Last Monday, August 12th, was the anniversary of the murder in 1952 of imprisoned Jewish poets. They had been kept for two months for regular beatings and an intensive trial in the Lubyanka Prison in Moscow.
It was only during the Save Soviet Jewry movement that information began to appear. The New York Times in 1970 reported, saying the number of victims had been around 30. In 1972, the National Conference on Soviet Jewry reported 24. In 1994, the Soviet Union released the transcripts of the closed-door trials which showed that 13 Jews were murdered. Among those executed were well-known Yiddish writers: Dovid Bergelson, Perets Markish (who had been the only Soviet Yiddish writer to receive the Order of Lenin, in 1939), Dovid Hofshteyn (who had published Troyer, a collection of poems illustrated by Marc Chagall), and Itzik Fefer.

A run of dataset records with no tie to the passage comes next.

Simulation summary

With MS1, we obtain for Ti4InSiC2 (space group P-6m2, hexagonal) an E_form of -0.76 eV atom⁻¹. Calculations on TiCoSi (space group P-62m, hexagonal) (+2.25% shear strain between [11-20] and [0001]) with MS-B86bl yield a DOS within ~0.2 eV of EF of 0.650 states/eV per atom. Calculations on PdNi2Si6 (space group I4/mmm, tetragonal) with DFT-PBEsol yield a mean atomic volume of 14.0 Å3/atom. With PET-OMat-S (machine-learned potential), we obtain for Cr4InGa (space group P4/nmm, tetragonal) a mean atomic volume of 13.7 Å3/atom. With rVV10, we obtain for ZrVPt2Se8 (space group P2/m) an E_form of -0.57 eV atom⁻¹. Calculations on Cs5AuAs2 (space group R-3m, rhombohedral) with GW (G₀W₀@HSE06) yield a calculated smallest valence-to-conduction band gap at the same k-point of 2.132 eV. With DFT-PBEsol, we obtain for Li6UO6 (space group R-3m) (+3% uniaxial strain along [1-100]) a strain energy of 3.255 meV/atom and a tension-positive uniaxial stress of 3.152 GPa. Calculations on Zr3Ti3Pb2 (space group P-6m2) with DFT-PBEsol yield an E_form of -0.14 eV atom⁻¹. With DFT-r2SCAN, we obtain for Ag2HgSnSe2Te2 (space group C2, monoclinic) an E_form of -0.23 eV atom⁻¹. Calculations on Sr2CuF6 (space group Cmce, orthorhombic) (-0.5% uniaxial strain along [100]) with DFT-r2SCAN yield a calculated energy band gap of 2.52 eV. With v2-sregTM, we obtain for LaNi4Si (space group Cmmm) an optical reflectivity at a wavelength of 589 nm of 59.77 %, a refractive index n (λ = 589 nm) of 2.417, an imaginary part of the refractive index at 589 nm of 3.515, a refractive index n (λ = 193 nm) of 1.502 and an imaginary part of the refractive index at 193 nm of 1.887. Calculations on monoclinic yttrium oxide (+4.5% biaxial strain in the (010) plane) with evGW0@PBEsol yield a calculated energy band gap of 5.63 eV. As measured, unstrained Y2O3 (Ia-3) has a band gap of 5.6 eV (approximate).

Simulation summary

* BaPdGe2 [Pmmn]: r²SCAN+rVV10 volumetric mass density 6.78 g/cm3, E_compound − E_competing phases 15 meV/atom, cohesive energy of the solid 4.37 eV/atom, DOS at the Fermi level 0.30 per eV per atom
* WMn₃O₆ [R3̄, rhombohedral]: r²SCAN+U (remark: without scattering by spins) a-axis lattice thermal conductivity κ_lat at 300 K (r2SCAN+U, phonon BTE) 2.15 W/m·K, κ_lat,b (300 K, BTE, r²SCAN+U) 2.15 W/m·K, c-axis lattice thermal conductivity at 300 K from the Boltzmann transport equation with r2SCAN+U 1.86 W/m·K, largest principal value of the r2SCAN+U BTE lattice thermal conductivity tensor at 300 K 2.15 W/m·K, r2SCAN+U BTE mean phonon thermal conductivity at 300 K neglecting phonon-isotope scattering 2.05 W/m·K
* GaZnAgTe₃ [C222₁, orthorhombic], (011) slab: r²SCAN+rVV10 specific surface energy 0.41 J m⁻²
* Y₂Se₅ [Cmcm, orthorhombic]: r²SCAN+rVV10 bulk modulus B0 62 GPa
* WLiNa₃O₅ [P1̄, triclinic]: DFT-r2SCAN LTC in the direction of easiest heat flow at 300 K from the phonon Boltzmann equation at the r2SCAN level 2.99 W/m·K
* brookite (TiO₂), gap: G0W0, wavelength: 589, thickness: 500: r²SCAN with independent particles and G0W0's gap, at long wavelengths zero-frequency IPA refractive index n(0) 2.35, long-wavelength birefringence in the independent-particle approximation 0.078; vs measured: refractive index 2.59 (brookite), size of the birefringence 0.117 (brookite, single crystal, at 589 nm, natural mineral, gamma minus alpha)
* CaGa4O7 [C2/c]: DFT-HSE06 lattice contribution to the thermal conductivity at 300 K, maximum over all directions (Boltzmann transport, HSE06) 11.00 W/m·K
* ScKTe₄ [P4/nbm, tetragonal]: DFT-r2SCAN bulk modulus B0 31 GPa
* Ta₂ZrN₄ [Cmcm, orthorhombic]: DFT-r2SCAN ΔHf -1.44 eV/atom
* YGd₃O₆ [R3̄, rhombohedral]: DFT-HSE06 computed smallest direct band-gap energy Eg,dir 5.52 eV, computed SOC-corrected band gap 5.51 eV
* Al2SiTe [I-42d]: Boltzmann equation in r²SCAN off-diagonal fraction κOD/κL at 300 K (BTE, r2SCAN) 0.67 %, r2SCAN Boltzmann-transport lattice thermal conductivity anisotropy (highest/lowest direction) at 300 K 1.09, lattice thermal conductivity along the least conductive direction at 300 K (r2SCAN) 14.8 W/m·K, mean ratio of phonon line width to phonon frequency at 300 K (DFT-BTE, r2SCAN) 0.67 %, directionally averaged lattice thermal conductivity κL at 300 K from the r2SCAN phonon BTE 15.74 W/m·K
* CoY₂Si₂ [C2/m, monoclinic]: r²SCAN, from the Fermi surface mean free-carrier plasma frequency ωpl 2.20 eV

It is notable that the victims all reportedly were members of the Jewish Anti-Fascist Committee, formed by the Stalin government in 1941 to increase support for the war against the Nazis. They were to accomplish that effort in part by raising money from North America and England to support the Soviet war effort. (Remember, we were allies in WWII.) The head of the Committee was Solomon Mikhoels, who was the director of the Moscow Yiddish State Theater, and under him the Committee, successful in its mission, pushed for, among other things, the creation of a Jewish state in Crimea.
After the War, and especially after the founding of Israel, the members of the Committee became potential nightmares for Stalin, who feared they might pledge allegiance to Israel rather than to Russia. (Sounds frighteningly familiar, repeated throughout history.) After a large number of Soviet Jews came out to rally for Golda Meir when she visited Moscow, the Committee was blamed for the embarrassment, so to speak, of the demonstration, and retribution was swift. Mikhoels had already been executed in 1948. Some 400 Jews involved with the Committee were arrested. Fifteen were tried, many of the rest would die in labor camps. Notably the labor union advocate Solomon Lozovskii publicly drew parallels with the Spanish Inquisition, and then others recanted their coerced confessions. At that point it is believed all those then in the prison’s basement were then executed. (Lina Stern was exiled, and Solomon Bregman had fallen ill, been taken from the prison, and died in January 1953.)
Their families were not told until 1955, and then they heard the writers, artists, and intellectuals had been killed “by enemies of the state.” History can teach us many lessons.